EX-10.0 2 v167474_ex10-0.htm
 
April 28, 2009            
Agency Agreement

Megola Inc., a corporation pursuant to the laws of the State of Nevada, having the principle place of business at Suite 111, 704 Mara Street, Point Edward, Ontario N7V LX4 (herein called MEGOLA)

and
Innovative Composites Inc., a corporation of the Province of Ontario, having its principle place of business at 5500 North Service Road, Burlington, Ontario L7L 6W6 (herein called ICI)

A.
Background of Agreement

MEGOLA and ICI entered into a Memorandum of Understanding on March 13, 2009 whereby the following points and terms were agreed to and which are now binding on both parties;

 
1.
MEGOLA has the exclusive rights to manufacture the Hartindo line of Fire Extinguishing Suppressants and Fire Inhibitors in North America (Appendix A(ii)).
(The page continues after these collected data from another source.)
Relaxed structures: SnSCNF

In SnSCNF, a fraction x of the S atoms was replaced by Se. Every composition used one cell of 20 atoms with 4 of these sites, and the atoms and the lattice relaxed.

SnSCNF (Pnma), relaxed in r2SCAN+rVV10 (VASP):
{"group": "Pnma", "cell": {"a": 7.603, "b": 4.291, "c": 11.815}, "sites": [["C", "4c", 0.0672, 0.75, 0.6078], ["F", "4c", 0.0794, 0.75, 0.9728], ["N", "4c", 0.1844, 0.75, 0.5424], ["S", "4c", 0.0866, 0.25, 0.2984], ["Sn", "4c", 0.1338, 0.25, 0.8975]]}

SnSCNF (Pnma), relaxed in rev-vdW-DF2 (VASP):
{"group": "Pnma", "cell": {"a": 7.706, "b": 4.315, "c": 11.728}, "sites": [["C", "4c", 0.0631, 0.75, 0.6111], ["F", "4c", 0.0843, 0.75, 0.9757], ["N", "4c", 0.1779, 0.75, 0.5441], ["S", "4c", 0.0877, 0.25, 0.2921], ["Sn", "4c", 0.1368, 0.25, 0.8965]]}

SnSCNF (Pnma), relaxed in optPBE-vdW (VASP):
{"group": "Pnma", "cell": {"a": 7.796, "b": 4.37, "c": 12.029}, "sites": [["C", "4c", 0.0665, 0.75, 0.6113], ["F", "4c", 0.0831, 0.75, 0.9751], ["N", "4c", 0.1801, 0.75, 0.5458], ["S", "4c", 0.0833, 0.25, 0.2944], ["Sn", "4c", 0.1379, 0.25, 0.8999]]}

Sn4SeS3C4N4F4 (Pm), relaxed in r2SCAN+rVV10 (VASP):
{"group": "Pm", "cell": {"a": 7.64, "b": 4.293, "c": 11.929, "beta": 90.13}, "sites": [["C", "1a", 0.4294, 0, 0.1039], ["C", "1a", 0.9292, 0, 0.3946], ["C", "1b", 0.0653, 0.5, 0.6111], ["C", "1b", 0.5709, 0.5, 0.8924], ["F", "1a", 0.4164, 0, 0.4763], ["F", "1a", 0.9258, 0, 0.0208], ["F", "1b", 0.0824, 0.5, 0.9647], ["F", "1b", 0.577, 0.5, 0.5274], ["N", "1a", 0.3151, 0, 0.0378], ["N", "1a", 0.8116, 0, 0.4586], ["N", "1b", 0.1846, 0.5, 0.5484], ["N", "1b", 0.6858, 0.5, 0.9587], ["S", "1a", 0.0832, 0, 0.3026], ["S", "1b", 0.4197, 0.5, 0.798], ["S", "1b", 0.909, 0.5, 0.7016], ["Se", "1a", 0.5952, 0, 0.2084], ["Sn", "1a", 0.1339, 0, 0.8917], ["Sn", "1a", 0.6317, 0, 0.6026], ["Sn", "1b", 0.3605, 0.5, 0.4018], ["Sn", "1b", 0.8735, 0.5, 0.0985]]}

Sn4SeS3C4N4F4 (Pm), relaxed in rev-vdW-DF2 (VASP):
{"group": "Pm", "cell": {"a": 7.753, "b": 4.315, "c": 11.803, "beta": 90.05}, "sites": [["C", "1a", 0.4327, 0, 0.1074], ["C", "1a", 0.9352, 0, 0.3899], ["C", "1b", 0.0612, 0.5, 0.6145], ["C", "1b", 0.5655, 0.5, 0.8893], ["F", "1a", 0.4119, 0, 0.48], ["F", "1a", 0.9198, 0, 0.0185], ["F", "1b", 0.0872, 0.5, 0.9682], ["F", "1b", 0.5834, 0.5, 0.5239], ["N", "1a", 0.3207, 0, 0.0399], ["N", "1a", 0.8194, 0, 0.4553], ["N", "1b", 0.1781, 0.5, 0.55], ["N", "1b", 0.6771, 0.5, 0.9577], ["S", "1a", 0.0869, 0, 0.2951], ["S", "1b", 0.4183, 0.5, 0.7913], ["S", "1b", 0.9079, 0.5, 0.7083], ["Se", "1a", 0.5955, 0, 0.2158], ["Sn", "1a", 0.1358, 0, 0.8908], ["Sn", "1a", 0.6359, 0, 0.6034], ["Sn", "1b", 0.3587, 0.5, 0.4004], ["Sn", "1b", 0.8687, 0.5, 0.1002]]}

Sn4SeS3C4N4F4 (Pm), relaxed in optPBE-vdW (VASP):
{"group": "Pm", "cell": {"a": 7.844, "b": 4.37, "c": 12.106, "beta": 90.01}, "sites": [["C", "1a", 0.4292, 0, 0.1074], ["C", "1a", 0.9323, 0, 0.39], ["C", "1b", 0.0649, 0.5, 0.6145], ["C", "1b", 0.5687, 0.5, 0.8891], ["F", "1a", 0.4137, 0, 0.4793], ["F", "1a", 0.9207, 0, 0.0192], ["F", "1b", 0.0854, 0.5, 0.9677], ["F", "1b", 0.5823, 0.5, 0.5247], ["N", "1a", 0.3182, 0, 0.0416], ["N", "1a", 0.8176, 0, 0.4538], ["N", "1b", 0.1806, 0.5, 0.5516], ["N", "1b", 0.6792, 0.5, 0.9558], ["S", "1a", 0.0829, 0, 0.2975], ["S", "1b", 0.4225, 0.5, 0.7936], ["S", "1b", 0.9125, 0.5, 0.7059], ["Se", "1a", 0.5914, 0, 0.213], ["Sn", "1a", 0.1361, 0, 0.8944], ["Sn", "1a", 0.6372, 0, 0.6], ["Sn", "1b", 0.358, 0.5, 0.4038], ["Sn", "1b", 0.8666, 0.5, 0.0971]]}

Sn2SeSC2N2F2 (Pmn21), relaxed in rev-vdW-DF2 (VASP):
{"group": "Pmn2_1", "cell": {"a": 4.316, "b": 7.799, "c": 11.892}, "sites": [["C", "2a", 0, 0.1832, 0.1094], ["C", "2a", 0, 0.6842, 0.3893], ["F", "2a", 0, 0.1707, 0.4817], ["F", "2a", 0, 0.6592, 0.0275], ["N", "2a", 0, 0.0708, 0.0425], ["N", "2a", 0, 0.5702, 0.4544], ["S", "2a", 0, 0.331, 0.2057], ["Se", "2a", 0, 0.8496, 0.2841], ["Sn", "2a", 0, 0.3898, 0.6054], ["Sn", "2a", 0, 0.8805, 0.9]]}

Sn2SeSC2N2F2 (Pmn21), relaxed in optPBE-vdW (VASP):
{"group": "Pmn2_1", "cell": {"a": 4.371, "b": 7.88, "c": 12.207}, "sites": [["C", "2a", 0, 0.1806, 0.1092], ["C", "2a", 0, 0.6804, 0.3895], ["F", "2a", 0, 0.1712, 0.4808], ["F", "2a", 0, 0.6617, 0.0284], ["N", "2a", 0, 0.0693, 0.0439], ["N", "2a", 0, 0.5674, 0.453], ["S", "2a", 0, 0.3273, 0.2032], ["Se", "2a", 0, 0.8454, 0.2871], ["Sn", "2a", 0, 0.3897, 0.602], ["Sn", "2a", 0, 0.8825, 0.9031]]}

Sn4Se3SC4N4F4 (Pm), relaxed in rev-vdW-DF2 (VASP):
{"group": "Pm", "cell": {"a": 7.839, "b": 4.32, "c": 11.954, "beta": 90.1}, "sites": [["C", "1a", 0.4327, 0, 0.1105], ["C", "1a", 0.9353, 0, 0.3868], ["C", "1b", 0.0678, 0.5, 0.6103], ["C", "1b", 0.5703, 0.5, 0.894], ["F", "1a", 0.4098, 0, 0.4731], ["F", "1a", 0.918, 0, 0.0257], ["F", "1b", 0.0859, 0.5, 0.9778], ["F", "1b", 0.5829, 0.5, 0.514], ["N", "1a", 0.3216, 0, 0.0439], ["N", "1a", 0.8208, 0, 0.4513], ["N", "1b", 0.1828, 0.5, 0.5468], ["N", "1b", 0.68, 0.5, 0.9617], ["S", "1a", 0.0854, 0, 0.2932], ["Se", "1a", 0.5943, 0, 0.2173], ["Se", "1b", 0.4106, 0.5, 0.786], ["Se", "1b", 0.901, 0.5, 0.7131], ["Sn", "1a", 0.1341, 0, 0.8978], ["Sn", "1a", 0.635, 0, 0.5962], ["Sn", "1b", 0.3609, 0.5, 0.3948], ["Sn", "1b", 0.8707, 0.5, 0.1057]]}

Sn4Se3SC4N4F4 (Pm), relaxed in optPBE-vdW (VASP):
{"group": "Pm", "cell": {"a": 7.919, "b": 4.375, "c": 12.275, "beta": 90.08}, "sites": [["C", "1a", 0.4292, 0, 0.1103], ["C", "1a", 0.9324, 0, 0.3872], ["C", "1b", 0.071, 0.5, 0.6097], ["C", "1b", 0.5731, 0.5, 0.8943], ["F", "1a", 0.412, 0, 0.472], ["F", "1a", 0.9193, 0, 0.0266], ["F", "1b", 0.084, 0.5, 0.9769], ["F", "1b", 0.5817, 0.5, 0.5153], ["N", "1a", 0.3193, 0, 0.0453], ["N", "1a", 0.8193, 0, 0.4504], ["N", "1b", 0.1847, 0.5, 0.5476], ["N", "1b", 0.6817, 0.5, 0.9603], ["S", "1a", 0.0812, 0, 0.2957], ["Se", "1a", 0.5903, 0, 0.2144], ["Se", "1b", 0.4141, 0.5, 0.7889], ["Se", "1b", 0.905, 0.5, 0.7102], ["Sn", "1a", 0.1348, 0, 0.9009], ["Sn", "1a", 0.6366, 0, 0.5933], ["Sn", "1b", 0.3608, 0.5, 0.3981], ["Sn", "1b", 0.8695, 0.5, 0.1025]]}

SnSeCNF (Pnma), relaxed in rev-vdW-DF2 (VASP):
{"group": "Pnma", "cell": {"a": 7.89, "b": 4.322, "c": 12.012}, "sites": [["C", "4c", 0.0688, 0.75, 0.61], ["F", "4c", 0.0857, 0.75, 0.9786], ["N", "4c", 0.1806, 0.75, 0.5448], ["Se", "4c", 0.0936, 0.25, 0.2851], ["Sn", "4c", 0.1336, 0.25, 0.8981]]}

SnSeCNF (Pnma), relaxed in optPBE-vdW (VASP):
{"group": "Pnma", "cell": {"a": 7.958, "b": 4.378, "c": 12.355}, "sites": [["C", "4c", 0.0718, 0.75, 0.6091], ["F", "4c", 0.0836, 0.75, 0.977], ["N", "4c", 0.1824, 0.75, 0.5455], ["Se", "4c", 0.0898, 0.25, 0.2884], ["Sn", "4c", 0.1342, 0.25, 0.9011]]}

MEGOLA also has the exclusive rights to distribute the Hartindo line of products (“Products”) in Canada and co-exclusive distribution rights in the USA. MEGOLA has the desire to commercialize and market the Products in order to advance their business plan and have recognized the size of the potential market and the manpower, skills and resources that will be required to develop and capitalize on this potential.  MEGOLA is looking for solutions and assistance in this area.
 
 
2.
ICI has the experience, contacts and resources to provide this solution and is ready, able, and willing to provide them to MEGOLA under a marketing and commercialization cooperation agreement between the parties.
 
 
3.
MEGOLA represents that the manufacturing and distribution rights have been properly and legally acquired and that all terms required to maintain them in good standing have been met and will continue to be met in the future.
 
 
4.
It is recognized that Megola has granted certain distribution rights to third parties as set out in Schedule A of this Agreement. ICI recognizes that certain of the companies listed in Appendix A have expended considerable effort and are close to obtaining sales contracts. ICI supported by Megola is prepared to support those initiatives under reasonable commercial terms.
 
 
5.
ICI will become an Agent for commercialization of the Hartindo Anti-Fire product line on behalf of MEGOLA (Appendix A(ii)). As Agent, ICI will be provided with the authority and responsibility to coordinate all activities of all parties involved in commercialization of the Hartindo product line in North America. subject to ICI executing commercial agreements with the parties set out in Appendix A.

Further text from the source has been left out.